Karl Skjonnemand speaks about the miniaturization of transistors and the digital revolution, as well as a new form of manufacturing called, “directed self-assembly.”
The transistors that power our phones are unimaginably small: you can fit more than 3,000 of them across the width of a human hair.
But to keep up with innovations in fields like facial recognition and augmented reality, we need to pack even more computing power into our computer chips — and we’re running out of space.
This means that what our software can do has the potential to be slowed down by our hardware.
As well, the current miniaturization and manufacturing process is so complex and expensive that the existing approach is questionable in terms of long-term viability.
Quantum computers and neural networks offer some long-term solutions, but we need more immediate solutions.
Nanotechnology and miniaturization have increased performance and lowered cost.
In brief, we’re talking about molecular engineering and mimicking nature down to nanoscale dimensions via self-assembly, like in nature.

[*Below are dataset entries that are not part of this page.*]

## Ti₃Cu₄Ge₄ (Immm)
r2SCAN meta-GGA results
average volume of titanium atoms by Bader partitioning: 11.3 Å3
average volume of copper atoms by Bader partitioning: 12.9 Å3
average volume of germanium atoms by Bader partitioning: 18.5 Å3

## Ta5V5Ge6 (Amm2)
r2SCAN meta-GGA results
average volume of tantalum atoms by Bader partitioning: 16.1 Å3
average volume of vanadium atoms by Bader partitioning: 10.8 Å3
average volume of germanium atoms by Bader partitioning: 17.9 Å3

## UBe₁₃ (Fm3̄c)
r2SCAN meta-GGA results
average volume of uranium atoms by Bader partitioning: 20.7 Å3
average volume of beryllium atoms by Bader partitioning: 8.7 Å3

## KBa₄Sb₃O₁₂ (Im3̄m)
r2SCAN meta-GGA results
average volume of potassium atoms by Bader partitioning: 13.7 Å3
average volume of barium atoms by Bader partitioning: 23.1 Å3
average volume of antimony atoms by Bader partitioning: 9.3 Å3
average volume of oxygen atoms by Bader partitioning: 13.9 Å3

## BaIrAuGa2 (P4/mmm)
r2SCAN meta-GGA results
average volume of barium atoms by Bader partitioning: 27.2 Å3
average volume of iridium atoms by Bader partitioning: 24.0 Å3
average volume of gold atoms by Bader partitioning: 28.8 Å3
average volume of gallium atoms by Bader partitioning: 20.8 Å3

## Fr₂LiCeCl₆ (Fm3̄m)
r2SCAN+U results
average volume of francium atoms by Bader partitioning: 42.4 Å3
average volume of lithium atoms by Bader partitioning: 3.9 Å3
average volume of cerium atoms by Bader partitioning: 19.6 Å3
average volume of chlorine atoms by Bader partitioning: 33.7 Å3

## Tl₂MnSiSe₄ (I4̄2m)
r2SCAN+rVV10 results
average volume of thallium atoms by Bader partitioning: 27.1 Å3
average volume of manganese atoms by Bader partitioning: 15.1 Å3
average volume of silicon atoms by Bader partitioning: 8.6 Å3
average volume of selenium atoms by Bader partitioning: 32.4 Å3

## AcCrOSe₂ (C2/m)
r2SCAN meta-GGA results
average volume of chromium atoms by Bader partitioning: 10.7 Å3
average volume of actinium atoms by Bader partitioning: 22.1 Å3
average volume of oxygen atoms by Bader partitioning: 13.1 Å3
average volume of selenium atoms by Bader partitioning: 27.8 Å3

## Sc₄Ag₃Ga (R3̄m)
r2SCAN meta-GGA results
average volume of scandium atoms by Bader partitioning: 12.1 Å3
average volume of silver atoms by Bader partitioning: 27.2 Å3
average volume of gallium atoms by Bader partitioning: 27.3 Å3

## Rb2Ag2ThTe4 (C2/m)
r2SCAN+rVV10 results
average volume of rubidium atoms by Bader partitioning: 29.1 Å3
average volume of silver atoms by Bader partitioning: 22.4 Å3
average volume of thorium atoms by Bader partitioning: 23.7 Å3
average volume of tellurium atoms by Bader partitioning: 44.4 Å3

## EuAsO₂I (P2₁/m)
r2SCAN meta-GGA results
average volume of europium atoms by Bader partitioning: 20.1 Å3
average volume of arsenic atoms by Bader partitioning: 16.0 Å3
average volume of oxygen atoms by Bader partitioning: 14.3 Å3
average volume of iodine atoms by Bader partitioning: 46.4 Å3

## Ni₂Pd₄Pt₃ (C2/m)
r2SCAN meta-GGA results
average volume of nickel atoms by Bader partitioning: 10.4 Å3
average volume of palladium atoms by Bader partitioning: 14.5 Å3
average volume of platinum atoms by Bader partitioning: 16.8 Å3

## La₂Ni₈Sb (Amm2)
r2SCAN meta-GGA results
average volume of lanthanum atoms by Bader partitioning: 20.1 Å3
average volume of nickel atoms by Bader partitioning: 13.9 Å3
average volume of antimony atoms by Bader partitioning: 21.8 Å3

## Cr2RuC (R3m)
r2SCAN meta-GGA results
average volume of chromium atoms by Bader partitioning: 8.8 Å3
average volume of ruthenium atoms by Bader partitioning: 16.3 Å3
average volume of carbon atoms by Bader partitioning: 8.9 Å3

## Ca4Ni2RuC5 (C2/m)
r2SCAN meta-GGA results
average volume of calcium atoms by Bader partitioning: 13.9 Å3
average volume of nickel atoms by Bader partitioning: 18.1 Å3
average volume of ruthenium atoms by Bader partitioning: 25.7 Å3
average volume of carbon atoms by Bader partitioning: 15.0 Å3

## Y4MnOSe6 (P63mc)
r2SCAN meta-GGA results
average volume of yttrium atoms by Bader partitioning: 14.7 Å3
average volume of manganese atoms by Bader partitioning: 12.2 Å3
average volume of oxygen atoms by Bader partitioning: 13.8 Å3
average volume of selenium atoms by Bader partitioning: 29.5 Å3

## Rh₂VAl (I4/mmm)
r2SCAN meta-GGA results
average volume of rhodium atoms by Bader partitioning: 19.4 Å3
average volume of vanadium atoms by Bader partitioning: 9.5 Å3
average volume of aluminum atoms by Bader partitioning: 5.9 Å3

## AgTi₃S₆ (R3̄)
r2SCAN meta-GGA results
average volume of silver atoms by Bader partitioning: 18.1 Å3
average volume of titanium atoms by Bader partitioning: 8.9 Å3
average volume of sulfur atoms by Bader partitioning: 25.2 Å3

## Hf₆ZnSb₂ (P6̄2m)
r2SCAN meta-GGA results
average volume of hafnium atoms by Bader partitioning: 18.2 Å3
average volume of zinc atoms by Bader partitioning: 20.2 Å3
average volume of antimony atoms by Bader partitioning: 29.8 Å3

## CaLa₆Mg₂ (C2/m)
r2SCAN meta-GGA results
average volume of calcium atoms by Bader partitioning: 19.0 Å3
average volume of lanthanum atoms by Bader partitioning: 38.4 Å3
average volume of magnesium atoms by Bader partitioning: 35.2 Å3

## CaAcZnGa (F4̄3m)
r2SCAN meta-GGA results
average volume of calcium atoms by Bader partitioning: 15.6 Å3
average volume of actinium atoms by Bader partitioning: 29.2 Å3
average volume of zinc atoms by Bader partitioning: 30.1 Å3
average volume of gallium atoms by Bader partitioning: 35.5 Å3

## Mg5Pt2 (Ibam)
r2SCAN meta-GGA results
average volume of magnesium atoms by Bader partitioning: 6.7 Å3
average volume of platinum atoms by Bader partitioning: 46.9 Å3

## BaCuP (P-6m2)
r2SCAN meta-GGA results
average volume of barium atoms by Bader partitioning: 26.0 Å3
average volume of copper atoms by Bader partitioning: 17.2 Å3
average volume of phosphorus atoms by Bader partitioning: 26.5 Å3

## VRuPt2 (P4/mmm)
r2SCAN meta-GGA results
average volume of vanadium atoms by Bader partitioning: 9.1 Å3
average volume of ruthenium atoms by Bader partitioning: 14.5 Å3
average volume of platinum atoms by Bader partitioning: 16.7 Å3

We are using molecular engineering to self-assemble nanoscale structures that can be lines or cylinders the size and periodicity of our design.
We use chemical engineering to manufacture the nanoscale features that we need for our transistors.
But that only takes us half way, because we still need to position these structures where we want the transistors to be placed in the integrated circuits. We can accomplish this relatively easy by using wide guide structures that pin down the self-assembled structures, anchoring them in place and forcing the rest of the self-assembled structures to lie parallel aligned with our guide structure.
We call this “directed self-assembly.”
The challenge is that all this needs to align almost perfectly because any defect can cause transistor failure.
This is still in the development stage.
But if we can do this, we can continue with the cost-effective miniaturization of transistors, continue with the spectacular expansion of computing and digital revolution. This could even be the dawn of a new era of molecular manufacturing.